Verdict: More spectacle than movie
The original INDEPENDENCE DAY is revered as something of a cult movie. It strikes just the right balance of levity and solemnity; WAR OF THE WORLDS with MARS ATTACKS sensibilities. The acting is ham-fisted and over the top, whilst the plot is cheesy and overly patriotic. But for all its failings, the original ID also works on a very enjoyable level: the perfect popcorn blockbuster flick. Not long after the film’s release there was chatter of a sequel. Many years later we have INDEPENDENCE DAY: RESURGENCE.
When the aliens invaded in 1996, they left behind pieces of technology. There’s been a general squabble over some of these, but in 2016 some alien tech begins to inexplicably operate again. Since the original invasion, things have changed on Earth: there is now a space defence force, and a moonbase equipped with an anti-alien weapon tasked with defending our planet. When Dr Okun – survivor of the 1996 invasion – suddenly awakens from a twenty-year-long coma, it becomes clear that the aliens are coming back. And whilst we’ve been busy preparing for their return, the aliens have been just as diligent…

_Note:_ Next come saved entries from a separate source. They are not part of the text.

DFT (r2SCAN) predicts that a F interstitial (F$_{\mathrm{i}}$) in MgN$_3$Zr$_2$ (No. 62) has a binding energy of a single interstitial F atom of 0.94 eV, an excess volume of the cell with one added F atom over the pristine cell of 11.2 Å³ and a M$_{tot}$(host cell + one F atom) − M$_{tot}$(host cell) of 0.00 μ_B. r2SCAN+rVV10 predicts that bismite (Bi$_2$O$_3$) has a total magnetic moment per atom of 0.00 μ_B/atom. hybrid DFT (HSE06) gives LiO$_8$Ta$_3$ (No. 15) a calculated bandgap energy of 4.95 eV. r2SCAN+rVV10 gives the (110) zinc-blende CdSe surface (No. 216) an electron affinity at the semilocal level of 4.86 eV and a semilocal ionization energy of 5.94 eV. Measurements on CdSe (P63mc) find an electron affinity of 4.95 eV (approximate value). Measurements on CdSe (phase not stated) find an ionisation energy of 6.62 eV (single crystal, (110) face, 1x1 surface). the study of adsorption in HSE06+D4 (starting from r2SCAN+rVV10's structures) gives the (11$\bar{2}$) Bi$_4$S$_9$Sb$_2$ surface (No. 15) an E$_{ads}$ of CO (HSE06+D4) of -0.22 eV. r2SCAN+rVV10 gives Cu$_2$Te$_3$Ti (No. 12) an enthalpy of formation of -0.48 eV atom⁻¹. DFT (r2SCAN) predicts that CdPtF6 (R-3) has a modulus of elasticity in shear of 16 GPa and an elastic modulus of 42 GPa. DFT (r2SCAN) gives Ce2Ru3Ir3B4 (P2/m) a density of 12.50 g/cc, an energy above the convex hull of competing phases of 5 meV per atom, a cohesive energy of 6.77 eV atom⁻¹ and a total density of states (TDOS) at E$_F$ of 0.56 per eV per atom. DFT (r2SCAN) predicts that the (0001) BiPd$_2$Te$_2$ surface (No. 194) has a r2SCAN-calculated oxygen adsorption energy ΔE_O of 2.15 eV, a ΔE_CO* (r2SCAN) of -0.04 eV and an atomic oxygen adsorption energy minus CO adsorption energy from the r²SCAN meta-GGA of 2.184 eV. DFT (r2SCAN) predicts that UFeIr2 (P4/mmm) has a total magnetic moment per atom of 0.38 μ_B/atom. HSEsol predicts that Cd$_8$Mg$_4$OTe$_{15}$Zn$_4$ (No. 1) has an average volume per atom of 30.4 Å^3/atom. DFT (r2SCAN) gives tetragonal Mo$_2$N a density of 9.53 g/cc, an energy above the convex hull of competing phases of 44 meV per atom, a cohesive energy of 5.67 eV atom⁻¹ and a total density of states (TDOS) at E$_F$ of 0.68 per eV per atom. Experiment gives it a density of 9.3 g/cm³ (β, tetragonal). r2SCAN+rVV10 predicts that a neutral Se-site vacancy (V$_{\mathrm{Se}}$) in CdMg$_2$Se$_4$Zn (No. 121) has a net moment change per monovacancy (ΔM$_{vac}$) of 0.00 μ_B. DFT (r2SCAN) predicts that As in dilute solid solution in C$_2$Nb$_2$Ti (No. 15) has a solution energy of As on the C site of 1.64 eV, a ΔH$_{sol}$(As on C site) at saturation of 3.29 eV and a relaxation volume of As on the C site of 12.7 Å³. DFT (r2SCAN) gives CoHfSn (No. 190) (no spin) an average volume per atom of 17.1 Å^3/atom. r2SCAN+rVV10 gives the (11$\bar{1}$) Cd$_4$GeSe$_6$ surface (No. 9) a γ$_{surf}$ of 0.44 J m⁻². r2SCAN+rVV10 gives Cd2TeS (P-4m2) a B$_0$ of 51 GPa. r2SCAN+rVV10 gives AlRb$_6$Sb$_3$ (No. 11) a modulus of elasticity in shear of 8 GPa and an elastic modulus of 21 GPa. r2SCAN+rVV10 gives Heusler Fe$_2$SiTi a B$_0$ of 256 GPa. r2SCAN+rVV10, against HSE06's band edges predicts that As substituting for S (As$_{\mathrm{S}}$) in Hg$_2$MgS$_3$ (No. 44) has a donor ionization energy ΔE$_D$ from the conduction band edge of 0.86 eV, an acceptor level above the VBM of 0.68 eV and a deepest defect level measured from the nearest band edge of 0.68 eV. r2SCAN+rVV10, against HSE06's band edges gives a H interstitial (H$_{\mathrm{i}}$) in AgAs$_2$In$_3$Te$_2$ (No. 115) an E$_f$(H_i⁺, E$_F$ = E$_{VBM}$) of 1.23 eV. r2SCAN+rVV10 predicts that delafossite CoO$_2$Pt has an enthalpy of formation of -1.12 eV atom⁻¹. HSEsol gives cubic Cs16Ag7Nd8CuBr48 (Fm-3m, #225) (remark: 4f levels left out) a calculated bandgap energy of 4.02 eV. r2SCAN+rVV10 predicts that As$_2$CuGa$_3$Te$_2$ (No. 5) has an enthalpy of formation of -0.34 eV atom⁻¹.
Simulation summary

crystal & space group & functional & formation energy [eV/atom] \\
\hline
cubic Ag2Pt2O7 & Fd-3m & r2SCAN & -0.41 \\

First-principles data

According to r2SCAN+rVV10, CuSiTe₂ (C2/m) has a mass per unit volume of 5.45 g/cc, an energy above the convex hull of competing phases of 91 meV per atom, a cohesive energy per atom of 3.50 eV per atom and a total density of states (TDOS) at E_F of 0.16 per eV per atom.
At the r2SCAN+U level, BMoO₃ (P6₃22) shows a mass per unit volume of 4.99 g/cc and an energy above the convex hull of competing phases of 64 meV per atom.
At the r2SCAN level, MoPt2-type Pt₂W shows a mass per unit volume of 20.95 g/cc, an energy above the convex hull of competing phases of -75 meV per atom, a cohesive energy per atom of 6.79 eV per atom and a total density of states (TDOS) at E_F of 0.55 per eV per atom.
At the r2SCAN level, NaPbLaSn(P2S6)2 (P1) shows a mass per unit volume of 3.56 g/cc, an energy above the convex hull of competing phases of 4 meV per atom and a cohesive energy per atom of 3.81 eV per atom.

What the original ID got right, RESURGENCE also tends to get right. The visuals have obviously been updated, and the film presents a pretty stunning series of effects. As you’d expect, there are space battles, explosions and lots of general chaos. The new moonbase is an interesting concept (albeit one that we’ve seen plenty of before), and the moon and space scenes are interesting.
The addition of the third alien race was also intriguing. This species is a forerunner of the alien invasion; a race of machines that is fleeing the ID aliens. Their ship is accidentally shot down by the moonbase, and a sub-plot threading through the movie examines this species’ fate. The expansion of the ID mythos in this direction was interesting enough in its own right; I couldn’t help but feel that a movie specifically focused on this aspect of the plot would’ve been more interesting than the one we actually got.
Because what ID got wrong, RESURGENCE completely blunders. Despite a fairly interesting set up, the plot rapidly spirals into a lineal action sequence. As a result the movie feels very narrow in its ambit. The action basically follows round a half-dozen characters, who experience no real character development, and are then killed off. Mostly that comment applies to members of the original cast: most of them are killed as the aliens invade, undermining their struggle for survival in the first film. Meanwhile, the new characters are given very little opportunity to develop. The film’s plot and characters really feel like they lack heart as a result.
RESURGENCE also relentlessly plagiarises INDEPENDENCE DAY. Many of the action set-pieces are direct riffs (if not copies) of the original film. This was disappointing. Whilst RESURGENCE does a good job of reintroducing the necessary elements of the plot (it’s not a film that requires an indepth knowledge of ID to view), for those with a passing knowledge of ID it’ll be obvious that so many sequences have just been updated. We get the aliens hitting landmarks (“They let to get the landmarks,” says Jeff Golblum), an alien being punched, a daring flight into the alien mothership…. There were so many possibilities for a new ID film, so many situations in which the alien race could’ve been put, the retreading of old concepts felt like a serious misstep.
Overall, INDEPENDENCE DAY: RESURGENCE is a fun action SF film, but don’t go into it expecting much more than that.